How to index in real time?

classic Classic list List threaded Threaded
3 messages Options
Reply | Threaded
Open this post in threaded view
|

How to index in real time?

scott green
Hi list,

Firstly, i don't know whether nutch-dev mail list is suitable for this
topic or not. If I post in the wrong place, pls tell me where should I
ask this question. Thanks.

The question is how to index resource in real time in nutch? This
question is raised from GMail. I don't know what exactly behind GMail,
but it should be built on GFS. When I get one email or send one email
out,  push the "Search Mail" immediately and it always get it. I'll
appreciate if someone will to explain how GMail works.

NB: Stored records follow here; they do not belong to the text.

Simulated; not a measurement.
{"formula": "BaGa(BO3)F2", "space_group": "P6_3/m", "property": "spin–orbit splittings at the band edges", "method": {"name": "r²SCAN with spin–orbit coupling", "program": "dft", "known_error": "In our tests on 11 semiconductors with no atom heavier than tellurium, r²SCAN's split-off energies were typically 5% under the measured ones (in Carrier and Wei, arXiv:cond-mat/0403409), while its gaps are usually too narrow, and its spin splittings have had only one test against measurement (Sakano et al., arXiv:1205.3005)."}, "notes": ["The bands, and so the gap, were made self-consistent with spin–orbit coupling, with no atom moved.", "The crystal has an inversion, which with time reversal keeps every level twofold, so no band's spins are split.", "Coordinates of k are in the reciprocal axes of the conventional cell.", "The remaining notes are on the crystal's structure and ground state.", "The gap in r²SCAN is typically 20 to 30% too narrow, by our tests."], "values": {"r²SCAN_gap_without_the_coupling_eV": 6.02, "r²SCAN_gap_with_the_coupling_eV": 6.02, "valence_top_at": "near k = (0.33, 0.33, 0.29)", "conduction_bottom_at": "Γ", "valence_spin_splitting_meV": 0, "valence_spin_splitting_coefficient_α_eV_Å": 0, "conduction_spin_splitting_meV": 0, "conduction_spin_splitting_coefficient_α_eV_Å": 0}, "structure": {"cell": {"a": 4.894, "c": 9.577}, "sites": [["Ba", "2b", 0, 0, 0], ["Ga", "2c", "1/3", "2/3", 0.25], ["B", "2d", "2/3", "1/3", 0.25], ["O", "6h", 0.3753, 0.0651, 0.25], ["F", "4f", "1/3", "2/3", 0.0457]], "relaxed_in": "r²SCAN", "starting_structure": "a measured one from the Crystallography Open Database"}, "ground_state": {"method": "r²SCAN", "program": "dft", "energy_above_hull_meV_per_atom": 0, "magnetic_order": "none"}, "notes_on_the_results": {"notes": ["Without the coupling, neither edge is a threefold level that lies clear of the other bands, so no split-off energy is given."]}, "run_times": {"this_property": ["r²SCAN+SOC single point with band energies (16 atoms, 75 k-points, with a search for the band edges): 59 s on 16 vCPUs (AMD EPYC)."]}}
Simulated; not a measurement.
{"formula": "V3Si2", "space_group": "P4/mbm", "property": "phonon-limited electrical resistivity", "method": {"name": "An attempt at harmonic phonons and their coupling to each spin's electrons by linear response in PBEsol, without spin–orbit coupling", "program": "dft", "known_error": "It leaves out magnons and disorder of the spins, and in our tests it gave 0.24 to 0.79 times the measured resistivities of seven magnets that are ordered at 300 K, and Fe's current a polarisation of 21%, against 77% measured in a film (arXiv:2412.20531)."}, "notes": ["It's in PBEsol since we don't run r²SCAN's linear response on magnets.", "The remaining notes are on the crystal's structure and ground state.", "r²SCAN can give a metal moments that are too large, or that the real one lacks, and can choose the wrong order."], "structure": {"cell": {"a": 6.346, "c": 3.239}, "sites": [["V", "2a", 0, 0, 0], ["V", "4h", 0.17, 0.67, 0.5], ["Si", "4g", 0.3695, 0.8695, 0]], "relaxed_in": "r²SCAN", "starting_structure": "a calculated one from the Open Quantum Materials Database"}, "values": {"resistivity_300K_microohm_cm": null}, "ground_state": {"method": "r²SCAN", "program": "dft", "energy_above_hull_meV_per_atom": 66, "magnetic_order": "ferromagnetic"}, "notes_on_the_results": {"notes": ["No value is given. PBEsol loses its moments, so the response would be of another state than the ground state's. Either state may be the real one."]}, "run_times": {"this_property": ["PBEsol single point, 3 runs (10 atoms): from 10 s (72 k-points, spin-polarised) to 39 s (640 k-points, spin-polarised) on 4 vCPUs (Intel Xeon), summing to 68 s.", "PBEsol relaxation (10 atoms, 300 k-points, 5 steps): 19 s on 4 vCPUs (Intel Xeon).", "Together these used 5.8 vCPU-minutes."]}}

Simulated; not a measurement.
{"formula": "Ag3RhBr2F6", "space_group": "C2/m", "property": "electric field gradients and quadrupole couplings", "method": {"name": "r²SCAN", "program": "dft", "known_error": "In our tests on 74 crystals, none a known magnet or with a U, 83 quadrupole couplings lay typically 10% from the measured ones, but small ones can be far off, and in four salts with nearly degenerate d orbitals Fe's Mössbauer splittings were mostly 1.6 to 3 times too large."}, "notes": ["The gradients are for atoms at rest. Vzz is the tensor's principal value of largest size. A coupling is the size of eQVzz/h, for the isotope's tabulated quadrupole moment Q (Stone, IAEA, INDC(NDS)-0833, 2021). A site's number counts its element's sites in the structure's order.", "The gradients are those of the magnetic state, whose order, uneven filling of the orbitals or slight distortion can give a site a gradient or an asymmetry that the structure's symmetry forbids. Where it makes a site's atoms differ, the largest is given. An NQR line leaves out the hyperfine field of that order, which would split it.", "The remaining notes are on the crystal's structure and ground state.", "Without a U, r²SCAN can turn an insulating oxide or halide with moments into a metal.", "r²SCAN can give a metal moments that are too large, or that the real one lacks, and can choose the wrong order."], "caution": "Some of these results are doubtful; see the notes after them.", "values": {"sites": {"Ag1": {"Vzz_1e21_V_per_m2": -0.8, "asymmetry": 0.33}, "Ag2": {"Vzz_1e21_V_per_m2": 3.99, "asymmetry": 0.87}, "Rh": {"Vzz_1e21_V_per_m2": 9.34, "asymmetry": 0.87}, "Br": {"Vzz_1e21_V_per_m2": 23.6, "asymmetry": 0.6, "Vzz_axis": "at 42° to its shortest bond (to Ag)", "isotope": "79Br", "quadrupole_coupling_size_MHz": 176, "highest_NQR_line_MHz": 93.1}, "F1": {"Vzz_1e21_V_per_m2": 13.6, "asymmetry": 0.02}, "F2": {"Vzz_1e21_V_per_m2": 15.2, "asymmetry": 0.72}}}, "structure": {"cell": {"a": 12.86, "b": 6.44, "c": 4.987, "beta": 91.95}, "sites": [["Ag", "2a", 0, 0, 0], ["Ag", "4f", 0.25, 0.25, 0.5], ["Rh", "2d", 0, 0.5, 0.5], ["Br", "4i", 0.1923, 0, 0.8658], ["F", "4i", 0.3769, 0, 0.2788], ["F", "8j", 0.0671, 0.2832, 0.2992]], "relaxed_in": "r²SCAN", "starting_structure": "a calculated one from the Alexandria database"}, "ground_state": {"method": "r²SCAN", "program": "dft", "energy_above_hull_meV_per_atom": 0, "magnetic_order": "ferromagnetic"}, "notes_on_the_results": {"notes": ["By Löwdin's projections, Br's p orbital along the axis of Vzz holds 1.68 electrons, and the two across it 1.84 each on average. These counts move charge from anions to cations, so they compare only between sites with like neighbours, and to about 0.03 electron. In our tests an imbalance of under 0.2 electron followed the gradient poorly.", "At Ag1, Ag2, Rh, F1 and F2, a coarser mesh of k-points may change the gradient by up to a quarter, or by 0.04 × 10²¹ V/m² where it is small.", "Where the asymmetry is near 1, Vzz's sign and axis say little.", "The remaining notes are on the crystal's structure and ground state.", "The ground state leaves out spin–orbit coupling, which is strong on Rh, and can change or remove the moments, and with them the order and any gap."]}, "run_times": {"this_property": ["r²SCAN single point with electric field gradients, 2 runs (12 atoms, spin-polarised): 73 s (432 k-points) and 87 s (960 k-points) on 16 vCPUs (Intel Xeon).", "r²SCAN single point (12 atoms, 480 k-points, spin-polarised): 80 s on 16 vCPUs (Intel Xeon).", "Together these used 64 vCPU-minutes."]}}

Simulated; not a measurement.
{"formula": "RbCr3S3", "space_group": "P6_3/m", "property": "magnetocrystalline anisotropy and orbital moments", "method": {"name": "r²SCAN with spin–orbit coupling, by second variation with a local stand-in for r²SCAN's exchange–correlation kernel in the spins' response", "program": "dft", "known_error": "Our tests hardly cover such a crystal, and so don't give its error."}, "notes": ["In the calculated order, spins are opposed in all of the Cr–Cr pairs at 2.78 Å and in none at 2.98 Å. The real crystal's pattern can be another.", "Orbital moments are means over a site's atoms, within atomic spheres, in second variation, and positive where parallel to the atom's spin.", "The finest k-mesh has 432 points, with 170 empty bands and a smearing of 0.05 eV.", "The anisotropy is for 0 K, and includes the dipolar energy. We haven't tested the orbital moments against measurements.", "The remaining notes are on the crystal's structure and ground state.", "r²SCAN can choose the wrong magnetic order, or give one to a crystal that really has none."], "caution": "Some of these results are doubtful; see the notes after them.", "structure": {"cell": {"a": 9.009, "c": 4.381}, "sites": [["Rb", "2c", "1/3", "2/3", 0.25], ["Cr", "6h", 0.0319, 0.2048, 0.25], ["S", "6h", 0.3292, 0.2765, 0.25]], "relaxed_in": "r²SCAN", "starting_structure": "a guess, made by putting other elements into another crystal's structure, and relaxing or resizing it with learned potentials"}, "values": {"anisotropy_constant_MJ_per_m3": -0.32, "anisotropy_energy_meV_per_magnetic_atom": -0.1, "easy_plane_at_right_angles_to": "c", "direction_is_clear_of_the_known_error": null, "orbital_moments_μB": {"spins along c": {"Cr": -0.015}, "spins along a": {"Cr": -0.013}}}, "ground_state": {"method": "r²SCAN", "program": "dft", "energy_above_hull_meV_per_atom": 0, "magnetic_order": "antiferromagnetic"}, "notes_on_the_results": {"notes": ["These values may be far off, even in sign, since it is an insulator whose Cr has 4 of one spin's d orbitals, and none of the other's, over 80% full.", "Spin–orbit coupling is added to the collinear state by second variation. In r²SCAN the spin moments within atomic spheres are Cr ±3.06 μB. Without spin–orbit coupling, and on a rough k-mesh, the gap is about 1.0 eV.", "The spins come out lying in the plane at right angles to c. Along c they cost 0.103 meV per magnetic atom more, so K = −0.322 MJ/m³, to within about 0.001 from the k-points and their smearing. In our tests on insulators semilocal functionals have missed by as much as this K, so which direction is easiest is in some doubt.", "In meV per magnetic atom, the energy along a less that along c is made of −0.022 from spin–orbit coupling in second variation and −0.081 from the dipolar fields of every atom's moment, an anion's too (without a sample's shape). Half the change in each element's spin–orbit energy is Rb +0.002, Cr −0.013, S −0.011. That splits what two elements cause together equally between them, and would add up to the first part if second order were exact.", "The remaining notes are on the crystal's structure and ground state.", "Without a U, the gap in r²SCAN of a compound with moments on an open d shell can be several times too narrow."]}, "run_times": {"this_property": ["r²SCAN single point with force-theorem magnetic anisotropy (14 atoms, 54 k-points, spin-polarised): 2.8 min on 4 vCPUs (Intel Xeon).", "r²SCAN single point with force-theorem magnetic anisotropy (14 atoms, 54 k-points, 432-point k-mesh for the non-self-consistent bands, spin-polarised): 2.4 min on 16 vCPUs (Intel Xeon).", "pymatgen, Ewald sums of magnetic dipoles: 1 s on 4 vCPUs (Intel Xeon).", "Together these used 50 vCPU-minutes."]}}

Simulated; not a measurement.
{"formula": "LaYS2", "space_group": "R-3m", "property": "Bader charges", "method": {"name": "r²SCAN, with Bader's analysis of the density", "program": "our DFT code", "known_error": "In our tests on over 100 crystals, our DFT code's and VASP's mean charges of an element differed by 0.01 e in the median, and by about 0.3 e at most, in perchlorates, where our DFT code's match a calculation with all the electrons."}, "notes": ["A Bader charge is not an oxidation state: in a salt it's usually smaller, and in an alloy it also counts how the atoms share the space.", "Our own script averages the atoms' charges, and gives any maximum of the density on a bond between two like atoms of a non-metal or metalloid to those atoms.", "Electrons between the atoms, as in an electride, count as an atom's unless the density has a maximum there."], "values": {"mean_charges_e": {"La": 1.47, "Y": 1.81, "S": -1.64}, "mean_basin_volumes_Å3": {"La": 22.9, "Y": 15.2, "S": 27.4}}, "structure": {"cell": {"a": 3.994, "c": 20.166}, "sites": [["La", "3a", 0, 0, 0], ["Y", "3b", 0, 0, 0.5], ["S", "6c", 0, 0, 0.2428]], "relaxed_in": "r²SCAN", "starting_structure": "a calculated one from the Alexandria database"}, "ground_state": {"method": "r²SCAN", "program": "our DFT code", "energy_above_hull_meV_per_atom": 0, "magnetic_order": "none"}, "run_times": {"this_property": ["Our DFT code, r²SCAN single point with Bader charges (4 atoms, 2,704 k-points): 19 s on 4 vCPUs (AMD EPYC)."]}}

And any advice to hack Nutch/Hadoop to archive this? Thanks
Reply | Threaded
Open this post in threaded view
|

Re: How to index in real time?

Enis Soztutar
Scott Green wrote:

> Hi list,
>
> Firstly, i don't know whether nutch-dev mail list is suitable for this
> topic or not. If I post in the wrong place, pls tell me where should I
> ask this question. Thanks.
>
> The question is how to index resource in real time in nutch? This
> question is raised from GMail. I don't know what exactly behind GMail,
> but it should be built on GFS. When I get one email or send one email
> out,  push the "Search Mail" immediately and it always get it. I'll
> appreciate if someone will to explain how GMail works.
>
> And any advice to hack Nutch/Hadoop to archive this? Thanks
>
hi,
Most of the projects in google uses a scalable data structure called
bigtable. Orkut, google earth, finance and writley is reported to use
this. And i suppose Gmail also uses bigtable. Bigtable is build upon GFS
and desined to scale at petabyte lavel, but they work to icrease it to
the next level.

As far as i know, you should rebuild the index every time or merge the
indexes, so there is not an online index building. Consider asking this
to lucene mailing list.
Reply | Threaded
Open this post in threaded view
|

RE: How to index in real time?

Alan Tanaman
Hi,

> As far as i know, you should rebuild the index every time or merge the
> indexes, so there is not an online index building. Consider asking this
> to lucene mailing list.

We are doing something similar to online (well, not sub-second but
sub-minute).  We are doing this by applying the adaptive-fetch patch, and
limiting the scope of each crawl so that we are only taking the items that
change.

As for the indexing, we are still using the existing mechanism, which
creates an entire index at once and then merges, but are planning to write a
patch to use Lucene-API to access the existing index:
- add the new documents
- delete existing documents/re-add them to refer new segment ids
- delete obsolete documents

You need to be aware that this is not the most efficient usage of Nutch, but
it should make it easier for use in an enterprise environment.

Best regards,
Alan
_________________________
Alan Tanaman
iDNA Solutions
http://blog.idna-solutions.com